Work task
Within the entries underneath, how many lines include the string "record"? State only the number.

Dataset excerpts

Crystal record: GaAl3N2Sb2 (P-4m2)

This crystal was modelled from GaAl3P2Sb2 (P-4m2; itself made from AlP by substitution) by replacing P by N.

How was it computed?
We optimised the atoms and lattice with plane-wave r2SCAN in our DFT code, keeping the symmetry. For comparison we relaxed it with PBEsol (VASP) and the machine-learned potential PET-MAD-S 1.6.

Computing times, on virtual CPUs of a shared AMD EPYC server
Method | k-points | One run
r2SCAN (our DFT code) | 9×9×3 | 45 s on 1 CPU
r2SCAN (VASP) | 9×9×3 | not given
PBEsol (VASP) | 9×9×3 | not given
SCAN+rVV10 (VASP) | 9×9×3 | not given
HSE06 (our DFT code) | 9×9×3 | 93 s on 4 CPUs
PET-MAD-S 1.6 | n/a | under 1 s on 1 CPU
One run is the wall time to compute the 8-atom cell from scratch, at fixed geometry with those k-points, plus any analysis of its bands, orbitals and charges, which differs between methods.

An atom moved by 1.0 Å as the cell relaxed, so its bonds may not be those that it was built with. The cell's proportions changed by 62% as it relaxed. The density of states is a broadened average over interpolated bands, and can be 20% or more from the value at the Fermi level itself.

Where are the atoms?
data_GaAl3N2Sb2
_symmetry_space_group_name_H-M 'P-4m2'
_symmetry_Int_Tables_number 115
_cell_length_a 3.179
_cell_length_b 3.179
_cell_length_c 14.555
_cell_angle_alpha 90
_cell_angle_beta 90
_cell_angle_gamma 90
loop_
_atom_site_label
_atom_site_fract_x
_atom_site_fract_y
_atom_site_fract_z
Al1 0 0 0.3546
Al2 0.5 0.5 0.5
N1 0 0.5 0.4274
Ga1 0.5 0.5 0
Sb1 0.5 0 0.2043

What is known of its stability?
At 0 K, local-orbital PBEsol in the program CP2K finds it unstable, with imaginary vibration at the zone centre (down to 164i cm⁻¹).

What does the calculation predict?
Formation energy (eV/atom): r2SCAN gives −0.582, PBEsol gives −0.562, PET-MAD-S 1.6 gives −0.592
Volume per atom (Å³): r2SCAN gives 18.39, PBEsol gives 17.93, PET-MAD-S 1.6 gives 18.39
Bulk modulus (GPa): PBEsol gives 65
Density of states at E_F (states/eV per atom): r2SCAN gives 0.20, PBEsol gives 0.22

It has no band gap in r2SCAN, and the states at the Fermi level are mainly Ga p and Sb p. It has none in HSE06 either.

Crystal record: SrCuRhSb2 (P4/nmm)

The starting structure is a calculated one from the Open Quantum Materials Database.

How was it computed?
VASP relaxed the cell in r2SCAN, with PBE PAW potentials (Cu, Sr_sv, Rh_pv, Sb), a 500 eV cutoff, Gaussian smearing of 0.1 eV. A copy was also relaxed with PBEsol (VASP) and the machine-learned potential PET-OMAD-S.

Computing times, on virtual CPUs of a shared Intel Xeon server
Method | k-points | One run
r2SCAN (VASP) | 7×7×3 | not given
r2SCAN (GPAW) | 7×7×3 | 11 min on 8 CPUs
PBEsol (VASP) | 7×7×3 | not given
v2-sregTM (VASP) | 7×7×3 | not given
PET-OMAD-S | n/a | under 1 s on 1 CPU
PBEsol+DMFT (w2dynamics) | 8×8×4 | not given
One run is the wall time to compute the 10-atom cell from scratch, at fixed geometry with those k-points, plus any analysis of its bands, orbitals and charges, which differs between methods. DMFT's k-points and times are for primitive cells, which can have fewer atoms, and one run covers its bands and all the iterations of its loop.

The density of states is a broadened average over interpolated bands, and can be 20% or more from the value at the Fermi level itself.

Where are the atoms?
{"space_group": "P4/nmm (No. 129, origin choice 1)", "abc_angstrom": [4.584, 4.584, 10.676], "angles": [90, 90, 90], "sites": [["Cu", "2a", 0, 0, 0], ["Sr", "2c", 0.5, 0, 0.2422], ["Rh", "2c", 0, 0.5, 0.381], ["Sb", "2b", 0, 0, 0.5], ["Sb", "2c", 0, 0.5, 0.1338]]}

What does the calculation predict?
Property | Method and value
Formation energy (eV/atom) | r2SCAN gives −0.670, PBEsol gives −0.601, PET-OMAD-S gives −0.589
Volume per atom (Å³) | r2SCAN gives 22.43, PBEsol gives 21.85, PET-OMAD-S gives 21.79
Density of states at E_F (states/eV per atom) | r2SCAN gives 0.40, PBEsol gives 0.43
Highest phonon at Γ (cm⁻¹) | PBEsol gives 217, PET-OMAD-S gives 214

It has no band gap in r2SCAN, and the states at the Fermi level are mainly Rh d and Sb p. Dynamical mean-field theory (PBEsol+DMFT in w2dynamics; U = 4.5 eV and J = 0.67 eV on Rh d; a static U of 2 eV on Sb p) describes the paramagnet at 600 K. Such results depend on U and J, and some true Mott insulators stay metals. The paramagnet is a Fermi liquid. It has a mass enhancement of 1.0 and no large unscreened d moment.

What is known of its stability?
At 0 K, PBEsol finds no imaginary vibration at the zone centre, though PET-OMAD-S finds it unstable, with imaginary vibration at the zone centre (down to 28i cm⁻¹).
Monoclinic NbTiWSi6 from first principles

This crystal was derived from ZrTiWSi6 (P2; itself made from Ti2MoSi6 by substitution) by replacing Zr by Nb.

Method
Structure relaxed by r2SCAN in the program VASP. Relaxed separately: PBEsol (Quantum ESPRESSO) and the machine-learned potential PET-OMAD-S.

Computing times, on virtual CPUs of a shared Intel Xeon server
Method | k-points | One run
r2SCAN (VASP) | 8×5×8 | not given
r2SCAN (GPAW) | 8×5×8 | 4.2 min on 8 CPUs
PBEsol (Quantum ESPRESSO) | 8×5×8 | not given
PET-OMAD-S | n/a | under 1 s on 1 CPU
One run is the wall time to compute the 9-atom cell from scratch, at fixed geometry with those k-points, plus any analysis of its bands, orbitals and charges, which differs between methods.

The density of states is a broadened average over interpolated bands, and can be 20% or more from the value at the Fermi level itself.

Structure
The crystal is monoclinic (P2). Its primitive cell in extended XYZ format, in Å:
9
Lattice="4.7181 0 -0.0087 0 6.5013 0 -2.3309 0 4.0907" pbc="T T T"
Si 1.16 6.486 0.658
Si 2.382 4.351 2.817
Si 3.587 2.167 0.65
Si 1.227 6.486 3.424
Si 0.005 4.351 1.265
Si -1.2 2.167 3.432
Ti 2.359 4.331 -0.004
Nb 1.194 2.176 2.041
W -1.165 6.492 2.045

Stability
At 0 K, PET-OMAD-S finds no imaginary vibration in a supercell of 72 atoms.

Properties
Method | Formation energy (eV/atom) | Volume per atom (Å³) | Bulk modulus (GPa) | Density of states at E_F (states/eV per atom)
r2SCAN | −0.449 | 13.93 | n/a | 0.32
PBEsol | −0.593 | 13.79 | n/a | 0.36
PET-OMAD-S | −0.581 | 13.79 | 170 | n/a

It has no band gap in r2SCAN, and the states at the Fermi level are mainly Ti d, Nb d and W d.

Response to the task
2